According to the Carnarvon travel account below, in what year did the OTC communication dish first open?

Selected excerpt:
* * * * * * *
Our first day in Carnarvon was at the Plantation Caravan Park which is 5 km out of town at the intersection with the North West Coastal Highway. We only booked one day here as the apartment we booked for the rest of the week was not available until tomorrow. The park is located amongst the plantations that run along the banks of the Gascoyne River where a lot of fruit and vegatables are grown for the WA markets. The Gascoyne is not running this time of the year but all the irrigation water is drawn from the aquifers running beneath the sandy river bed.
A few kilometres from where we are staying the roads that run along either side of the river form what is known as the “Fruit Loop” and if you follow them you get to visit the produce stores out the front of each of the plantations. We were told that the coffee at the Gascoyne Fresh Company’s café along the route was well worth a stop so we took a ride out there this afternoon. Our selected coffees and cake lived up to their reputation and we returned with tomatoes, beans and zuchinnis for the rest of the week.
On our way back to the park we stopped at the OTC communication dish which overlooks Carnarvon. First opened in 1966 it was Australia’s first satellite communication ground station and was involved in the Apollo moon missions. Before it closed in 1987 it was use to control the Giotto Probe to Halley’s Comet. From what we could see the dish lookout seems to provide the highest point to look at the district. The road south which we will take late next week seems to be very flat all the way to the horizon.
* * * * * * *
Information provided:
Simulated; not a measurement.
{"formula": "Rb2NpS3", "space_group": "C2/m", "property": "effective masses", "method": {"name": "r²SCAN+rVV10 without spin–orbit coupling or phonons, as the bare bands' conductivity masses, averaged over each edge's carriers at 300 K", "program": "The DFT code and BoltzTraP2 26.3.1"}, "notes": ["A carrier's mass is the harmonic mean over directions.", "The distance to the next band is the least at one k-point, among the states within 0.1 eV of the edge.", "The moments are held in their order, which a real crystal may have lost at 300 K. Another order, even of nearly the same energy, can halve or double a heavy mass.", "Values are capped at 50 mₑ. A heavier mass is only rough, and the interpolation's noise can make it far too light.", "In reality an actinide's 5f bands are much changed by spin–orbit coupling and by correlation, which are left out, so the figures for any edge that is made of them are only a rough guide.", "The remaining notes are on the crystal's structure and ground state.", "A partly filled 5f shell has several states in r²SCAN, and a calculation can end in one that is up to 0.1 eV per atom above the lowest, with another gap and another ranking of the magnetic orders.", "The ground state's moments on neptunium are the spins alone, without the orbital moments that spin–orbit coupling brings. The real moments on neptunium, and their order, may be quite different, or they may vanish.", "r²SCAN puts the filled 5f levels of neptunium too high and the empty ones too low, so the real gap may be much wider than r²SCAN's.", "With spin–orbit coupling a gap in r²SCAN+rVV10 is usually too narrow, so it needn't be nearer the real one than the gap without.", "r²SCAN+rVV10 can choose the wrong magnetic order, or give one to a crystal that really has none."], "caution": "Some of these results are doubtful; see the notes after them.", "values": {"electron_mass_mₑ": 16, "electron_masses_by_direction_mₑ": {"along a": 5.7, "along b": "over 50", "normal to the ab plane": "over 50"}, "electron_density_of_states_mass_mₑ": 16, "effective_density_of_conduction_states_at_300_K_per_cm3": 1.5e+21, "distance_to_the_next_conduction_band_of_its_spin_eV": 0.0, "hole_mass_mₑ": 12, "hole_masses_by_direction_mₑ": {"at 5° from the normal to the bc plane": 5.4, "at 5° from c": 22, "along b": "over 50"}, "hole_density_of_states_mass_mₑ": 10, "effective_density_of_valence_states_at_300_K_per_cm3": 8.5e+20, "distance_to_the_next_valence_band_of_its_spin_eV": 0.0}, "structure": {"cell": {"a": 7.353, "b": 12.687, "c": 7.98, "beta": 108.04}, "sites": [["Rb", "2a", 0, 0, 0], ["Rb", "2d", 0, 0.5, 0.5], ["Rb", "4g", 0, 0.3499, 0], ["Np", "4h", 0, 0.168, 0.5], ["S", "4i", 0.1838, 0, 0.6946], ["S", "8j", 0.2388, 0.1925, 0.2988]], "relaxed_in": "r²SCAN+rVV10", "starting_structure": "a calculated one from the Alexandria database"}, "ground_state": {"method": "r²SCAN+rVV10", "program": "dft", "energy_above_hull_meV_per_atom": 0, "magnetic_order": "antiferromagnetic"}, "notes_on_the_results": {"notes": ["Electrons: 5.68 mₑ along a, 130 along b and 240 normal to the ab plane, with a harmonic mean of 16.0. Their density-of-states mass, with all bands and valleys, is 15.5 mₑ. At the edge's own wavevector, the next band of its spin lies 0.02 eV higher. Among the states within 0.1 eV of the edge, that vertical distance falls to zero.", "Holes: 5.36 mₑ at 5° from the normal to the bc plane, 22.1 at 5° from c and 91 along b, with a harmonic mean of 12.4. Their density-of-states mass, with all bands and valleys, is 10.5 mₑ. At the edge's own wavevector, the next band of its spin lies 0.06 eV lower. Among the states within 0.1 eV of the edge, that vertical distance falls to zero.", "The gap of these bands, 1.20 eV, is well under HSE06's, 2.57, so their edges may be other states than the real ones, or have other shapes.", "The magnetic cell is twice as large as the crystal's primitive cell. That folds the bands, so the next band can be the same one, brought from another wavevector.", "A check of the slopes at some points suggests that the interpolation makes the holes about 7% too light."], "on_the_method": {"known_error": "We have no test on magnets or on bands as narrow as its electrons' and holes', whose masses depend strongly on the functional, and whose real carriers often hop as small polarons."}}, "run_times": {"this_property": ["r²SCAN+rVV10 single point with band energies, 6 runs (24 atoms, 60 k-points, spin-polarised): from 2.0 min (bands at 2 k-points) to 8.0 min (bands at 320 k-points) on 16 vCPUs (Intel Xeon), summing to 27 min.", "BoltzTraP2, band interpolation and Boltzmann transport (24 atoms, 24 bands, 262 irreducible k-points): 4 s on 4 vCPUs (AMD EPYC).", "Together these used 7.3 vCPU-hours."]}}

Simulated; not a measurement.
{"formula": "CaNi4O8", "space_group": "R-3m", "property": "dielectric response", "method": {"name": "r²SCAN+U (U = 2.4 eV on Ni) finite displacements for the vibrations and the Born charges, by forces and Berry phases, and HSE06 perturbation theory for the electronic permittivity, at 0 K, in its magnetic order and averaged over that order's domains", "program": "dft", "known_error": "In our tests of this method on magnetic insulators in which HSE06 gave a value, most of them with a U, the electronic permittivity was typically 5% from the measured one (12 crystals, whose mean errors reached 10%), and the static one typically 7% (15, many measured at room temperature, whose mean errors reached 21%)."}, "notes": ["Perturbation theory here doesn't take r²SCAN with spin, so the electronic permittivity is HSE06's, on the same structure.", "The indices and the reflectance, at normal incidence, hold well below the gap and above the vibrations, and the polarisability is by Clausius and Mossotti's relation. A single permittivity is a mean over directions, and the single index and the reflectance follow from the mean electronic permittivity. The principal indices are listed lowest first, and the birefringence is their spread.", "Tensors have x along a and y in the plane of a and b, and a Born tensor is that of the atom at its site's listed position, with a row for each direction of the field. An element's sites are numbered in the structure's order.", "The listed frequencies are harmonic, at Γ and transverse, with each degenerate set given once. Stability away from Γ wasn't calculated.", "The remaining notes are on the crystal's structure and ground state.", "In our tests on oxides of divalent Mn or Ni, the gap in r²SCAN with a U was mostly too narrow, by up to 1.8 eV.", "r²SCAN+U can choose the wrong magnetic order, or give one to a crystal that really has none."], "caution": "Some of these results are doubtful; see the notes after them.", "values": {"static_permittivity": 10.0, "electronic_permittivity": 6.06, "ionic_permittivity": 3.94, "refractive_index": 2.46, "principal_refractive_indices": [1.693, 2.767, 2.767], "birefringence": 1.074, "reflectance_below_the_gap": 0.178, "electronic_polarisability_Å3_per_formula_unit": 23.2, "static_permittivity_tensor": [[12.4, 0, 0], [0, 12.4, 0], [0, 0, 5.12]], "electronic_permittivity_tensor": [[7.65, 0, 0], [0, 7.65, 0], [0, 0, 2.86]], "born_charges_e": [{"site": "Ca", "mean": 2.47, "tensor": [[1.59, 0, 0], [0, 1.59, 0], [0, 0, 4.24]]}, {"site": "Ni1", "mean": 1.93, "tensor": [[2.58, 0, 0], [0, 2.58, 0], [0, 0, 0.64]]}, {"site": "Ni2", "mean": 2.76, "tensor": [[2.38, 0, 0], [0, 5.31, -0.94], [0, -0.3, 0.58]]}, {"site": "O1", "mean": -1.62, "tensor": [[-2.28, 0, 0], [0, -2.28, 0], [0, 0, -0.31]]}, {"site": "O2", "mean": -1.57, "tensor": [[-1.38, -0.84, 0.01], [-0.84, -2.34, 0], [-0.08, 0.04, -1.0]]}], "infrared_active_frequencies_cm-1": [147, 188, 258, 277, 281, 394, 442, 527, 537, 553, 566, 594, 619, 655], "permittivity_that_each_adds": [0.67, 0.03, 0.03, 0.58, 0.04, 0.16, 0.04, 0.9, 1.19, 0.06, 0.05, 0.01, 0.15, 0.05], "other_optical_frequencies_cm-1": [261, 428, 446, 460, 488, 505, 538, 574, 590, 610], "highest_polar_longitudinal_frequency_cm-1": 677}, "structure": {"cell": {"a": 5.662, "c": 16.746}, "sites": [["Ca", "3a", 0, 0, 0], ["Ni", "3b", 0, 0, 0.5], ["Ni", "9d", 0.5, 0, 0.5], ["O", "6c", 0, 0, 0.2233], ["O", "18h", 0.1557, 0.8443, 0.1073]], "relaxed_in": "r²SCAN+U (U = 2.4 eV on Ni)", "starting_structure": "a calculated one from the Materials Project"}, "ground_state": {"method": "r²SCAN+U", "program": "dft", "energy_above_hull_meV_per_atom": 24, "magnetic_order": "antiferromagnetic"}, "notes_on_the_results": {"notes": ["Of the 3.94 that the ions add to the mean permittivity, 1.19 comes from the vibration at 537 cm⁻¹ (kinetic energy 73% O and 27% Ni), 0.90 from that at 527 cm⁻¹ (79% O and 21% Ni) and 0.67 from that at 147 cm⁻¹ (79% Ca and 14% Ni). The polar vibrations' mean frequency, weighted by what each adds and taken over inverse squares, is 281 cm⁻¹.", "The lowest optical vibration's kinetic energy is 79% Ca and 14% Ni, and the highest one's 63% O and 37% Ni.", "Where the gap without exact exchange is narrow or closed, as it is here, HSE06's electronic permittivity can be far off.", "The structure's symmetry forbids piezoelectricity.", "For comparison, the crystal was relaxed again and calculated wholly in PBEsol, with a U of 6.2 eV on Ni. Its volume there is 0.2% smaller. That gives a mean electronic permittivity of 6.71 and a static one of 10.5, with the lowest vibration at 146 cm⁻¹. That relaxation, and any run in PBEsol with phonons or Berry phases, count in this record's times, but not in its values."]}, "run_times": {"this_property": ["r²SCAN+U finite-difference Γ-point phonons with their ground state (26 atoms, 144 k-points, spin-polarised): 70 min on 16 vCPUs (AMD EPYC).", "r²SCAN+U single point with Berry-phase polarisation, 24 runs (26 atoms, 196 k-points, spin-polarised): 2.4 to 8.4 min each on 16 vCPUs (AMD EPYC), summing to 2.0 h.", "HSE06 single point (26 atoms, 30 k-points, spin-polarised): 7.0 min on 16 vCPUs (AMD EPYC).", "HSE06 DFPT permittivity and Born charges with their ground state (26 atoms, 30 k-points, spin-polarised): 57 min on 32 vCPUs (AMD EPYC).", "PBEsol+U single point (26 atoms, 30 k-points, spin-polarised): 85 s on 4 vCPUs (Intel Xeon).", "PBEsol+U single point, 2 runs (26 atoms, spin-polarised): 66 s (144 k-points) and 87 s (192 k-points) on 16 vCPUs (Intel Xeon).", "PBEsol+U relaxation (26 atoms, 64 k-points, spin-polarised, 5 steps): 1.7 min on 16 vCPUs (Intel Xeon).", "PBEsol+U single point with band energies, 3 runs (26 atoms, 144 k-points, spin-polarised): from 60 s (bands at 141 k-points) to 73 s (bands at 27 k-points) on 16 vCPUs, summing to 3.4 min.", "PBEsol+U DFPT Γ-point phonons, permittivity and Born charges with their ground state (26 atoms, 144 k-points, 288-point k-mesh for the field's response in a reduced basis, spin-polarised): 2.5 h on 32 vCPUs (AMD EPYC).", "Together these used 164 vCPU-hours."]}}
* * * * * * *
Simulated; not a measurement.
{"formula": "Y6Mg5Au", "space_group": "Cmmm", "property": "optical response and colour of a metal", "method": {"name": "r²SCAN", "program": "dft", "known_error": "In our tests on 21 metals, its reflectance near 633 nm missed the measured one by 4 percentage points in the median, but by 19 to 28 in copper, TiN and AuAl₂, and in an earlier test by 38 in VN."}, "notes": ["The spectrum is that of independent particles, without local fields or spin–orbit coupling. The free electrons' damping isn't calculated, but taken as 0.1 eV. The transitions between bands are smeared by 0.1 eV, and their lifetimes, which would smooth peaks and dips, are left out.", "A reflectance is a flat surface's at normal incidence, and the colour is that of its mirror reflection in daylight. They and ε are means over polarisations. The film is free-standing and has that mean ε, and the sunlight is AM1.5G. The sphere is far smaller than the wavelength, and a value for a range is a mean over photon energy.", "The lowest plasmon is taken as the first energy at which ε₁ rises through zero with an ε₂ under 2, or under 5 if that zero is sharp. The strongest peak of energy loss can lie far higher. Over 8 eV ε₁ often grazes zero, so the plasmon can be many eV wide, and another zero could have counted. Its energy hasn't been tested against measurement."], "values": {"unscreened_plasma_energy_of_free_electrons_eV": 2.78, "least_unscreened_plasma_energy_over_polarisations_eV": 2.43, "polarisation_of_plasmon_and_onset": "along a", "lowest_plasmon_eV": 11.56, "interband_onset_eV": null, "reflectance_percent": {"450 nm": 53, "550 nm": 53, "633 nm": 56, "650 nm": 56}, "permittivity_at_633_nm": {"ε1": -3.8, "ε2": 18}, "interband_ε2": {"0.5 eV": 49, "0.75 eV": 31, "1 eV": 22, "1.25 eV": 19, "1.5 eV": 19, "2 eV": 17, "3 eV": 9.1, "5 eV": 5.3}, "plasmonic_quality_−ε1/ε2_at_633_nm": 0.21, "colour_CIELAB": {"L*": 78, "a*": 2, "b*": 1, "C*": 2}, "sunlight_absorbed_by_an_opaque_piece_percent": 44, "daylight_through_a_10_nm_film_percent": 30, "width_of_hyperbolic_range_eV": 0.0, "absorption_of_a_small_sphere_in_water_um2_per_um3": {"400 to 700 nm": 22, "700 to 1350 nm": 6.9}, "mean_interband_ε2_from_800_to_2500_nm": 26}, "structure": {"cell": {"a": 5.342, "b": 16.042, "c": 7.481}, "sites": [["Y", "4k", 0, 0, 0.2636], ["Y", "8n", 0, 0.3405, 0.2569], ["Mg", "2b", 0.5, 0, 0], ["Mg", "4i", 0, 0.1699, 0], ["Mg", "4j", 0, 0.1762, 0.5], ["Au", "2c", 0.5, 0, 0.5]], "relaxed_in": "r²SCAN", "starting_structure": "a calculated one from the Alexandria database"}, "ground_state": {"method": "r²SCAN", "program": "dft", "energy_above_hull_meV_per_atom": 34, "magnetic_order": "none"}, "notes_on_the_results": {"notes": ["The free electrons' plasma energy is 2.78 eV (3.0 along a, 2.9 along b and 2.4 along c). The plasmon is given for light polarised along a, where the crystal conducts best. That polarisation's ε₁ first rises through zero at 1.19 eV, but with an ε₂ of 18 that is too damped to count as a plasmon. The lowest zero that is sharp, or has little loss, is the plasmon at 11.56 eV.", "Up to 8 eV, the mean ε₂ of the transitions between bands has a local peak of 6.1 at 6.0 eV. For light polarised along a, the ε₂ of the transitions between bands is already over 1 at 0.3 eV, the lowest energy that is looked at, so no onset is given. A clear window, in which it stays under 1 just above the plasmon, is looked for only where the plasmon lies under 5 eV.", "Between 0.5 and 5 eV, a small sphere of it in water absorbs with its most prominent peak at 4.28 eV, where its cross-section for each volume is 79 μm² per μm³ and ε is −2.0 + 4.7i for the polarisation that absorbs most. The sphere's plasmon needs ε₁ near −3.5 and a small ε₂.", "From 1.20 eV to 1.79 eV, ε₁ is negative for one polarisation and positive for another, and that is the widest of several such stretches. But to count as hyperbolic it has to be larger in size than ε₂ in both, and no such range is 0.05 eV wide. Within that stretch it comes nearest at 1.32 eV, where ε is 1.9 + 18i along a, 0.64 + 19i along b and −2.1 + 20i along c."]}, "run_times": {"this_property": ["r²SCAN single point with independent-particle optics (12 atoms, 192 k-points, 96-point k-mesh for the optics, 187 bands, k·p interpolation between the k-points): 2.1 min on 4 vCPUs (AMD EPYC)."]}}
* * * * * * *
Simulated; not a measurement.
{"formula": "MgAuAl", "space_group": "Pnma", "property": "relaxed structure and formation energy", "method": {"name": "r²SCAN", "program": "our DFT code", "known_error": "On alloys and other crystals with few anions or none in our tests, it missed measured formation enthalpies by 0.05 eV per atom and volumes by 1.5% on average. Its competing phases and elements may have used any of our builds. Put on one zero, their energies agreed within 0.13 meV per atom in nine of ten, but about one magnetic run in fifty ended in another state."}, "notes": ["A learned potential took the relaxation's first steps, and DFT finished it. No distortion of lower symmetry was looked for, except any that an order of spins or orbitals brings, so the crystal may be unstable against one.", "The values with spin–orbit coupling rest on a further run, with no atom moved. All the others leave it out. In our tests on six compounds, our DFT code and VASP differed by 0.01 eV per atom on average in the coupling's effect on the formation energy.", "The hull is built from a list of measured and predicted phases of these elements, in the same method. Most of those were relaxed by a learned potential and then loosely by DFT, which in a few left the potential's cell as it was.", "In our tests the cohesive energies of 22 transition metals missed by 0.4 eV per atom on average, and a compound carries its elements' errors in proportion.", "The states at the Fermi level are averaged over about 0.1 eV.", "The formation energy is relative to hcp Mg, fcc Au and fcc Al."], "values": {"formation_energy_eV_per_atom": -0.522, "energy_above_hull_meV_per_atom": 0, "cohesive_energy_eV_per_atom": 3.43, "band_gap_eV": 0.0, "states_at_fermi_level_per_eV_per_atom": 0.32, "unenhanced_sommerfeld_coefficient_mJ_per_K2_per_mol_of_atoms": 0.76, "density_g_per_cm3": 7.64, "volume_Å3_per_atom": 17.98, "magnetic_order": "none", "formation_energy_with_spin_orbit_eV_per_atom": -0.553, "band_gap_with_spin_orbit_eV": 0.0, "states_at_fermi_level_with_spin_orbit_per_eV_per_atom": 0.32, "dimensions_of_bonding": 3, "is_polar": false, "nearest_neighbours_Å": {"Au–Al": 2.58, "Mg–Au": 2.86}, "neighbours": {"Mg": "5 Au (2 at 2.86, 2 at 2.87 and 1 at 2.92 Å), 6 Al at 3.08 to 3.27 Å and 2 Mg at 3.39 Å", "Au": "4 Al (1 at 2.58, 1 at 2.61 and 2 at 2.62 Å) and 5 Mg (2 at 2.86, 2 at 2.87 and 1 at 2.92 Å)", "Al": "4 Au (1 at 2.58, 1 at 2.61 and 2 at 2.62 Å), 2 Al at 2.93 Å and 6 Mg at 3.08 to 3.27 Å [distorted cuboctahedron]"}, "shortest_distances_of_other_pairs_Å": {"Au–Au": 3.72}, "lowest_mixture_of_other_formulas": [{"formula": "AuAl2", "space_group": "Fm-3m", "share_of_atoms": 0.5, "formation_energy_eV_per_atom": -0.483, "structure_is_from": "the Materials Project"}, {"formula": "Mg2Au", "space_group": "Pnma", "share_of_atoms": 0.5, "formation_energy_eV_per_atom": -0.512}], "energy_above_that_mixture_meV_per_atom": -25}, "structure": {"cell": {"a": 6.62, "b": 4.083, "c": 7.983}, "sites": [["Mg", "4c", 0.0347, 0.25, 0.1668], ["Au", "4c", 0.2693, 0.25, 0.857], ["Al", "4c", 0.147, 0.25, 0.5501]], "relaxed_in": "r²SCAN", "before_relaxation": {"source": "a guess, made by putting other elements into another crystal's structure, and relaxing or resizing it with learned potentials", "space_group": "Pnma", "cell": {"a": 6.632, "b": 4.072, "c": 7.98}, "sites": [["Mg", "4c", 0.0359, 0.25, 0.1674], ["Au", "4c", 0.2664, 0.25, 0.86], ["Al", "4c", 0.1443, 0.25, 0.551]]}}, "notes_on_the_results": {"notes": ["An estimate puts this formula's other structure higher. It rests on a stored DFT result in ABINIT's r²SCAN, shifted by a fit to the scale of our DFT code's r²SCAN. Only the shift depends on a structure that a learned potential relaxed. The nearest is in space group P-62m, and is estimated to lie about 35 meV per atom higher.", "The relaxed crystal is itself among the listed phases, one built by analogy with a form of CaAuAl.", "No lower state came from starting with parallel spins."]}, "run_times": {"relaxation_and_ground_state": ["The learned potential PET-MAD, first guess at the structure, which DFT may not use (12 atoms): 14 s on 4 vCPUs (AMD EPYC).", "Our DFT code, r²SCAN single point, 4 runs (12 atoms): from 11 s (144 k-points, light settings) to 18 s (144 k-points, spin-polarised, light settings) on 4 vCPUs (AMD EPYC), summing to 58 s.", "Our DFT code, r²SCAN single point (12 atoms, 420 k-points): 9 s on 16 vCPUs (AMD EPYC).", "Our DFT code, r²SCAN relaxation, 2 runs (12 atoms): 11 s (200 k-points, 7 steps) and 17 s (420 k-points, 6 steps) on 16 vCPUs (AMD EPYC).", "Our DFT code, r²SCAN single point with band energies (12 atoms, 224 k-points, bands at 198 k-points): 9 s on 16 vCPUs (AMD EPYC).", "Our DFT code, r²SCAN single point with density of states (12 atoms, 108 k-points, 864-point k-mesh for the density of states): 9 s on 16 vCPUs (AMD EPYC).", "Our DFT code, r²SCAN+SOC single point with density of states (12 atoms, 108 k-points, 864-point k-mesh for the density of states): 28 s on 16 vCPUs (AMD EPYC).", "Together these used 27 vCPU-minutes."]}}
* * * * * * *
Problem solution: 1966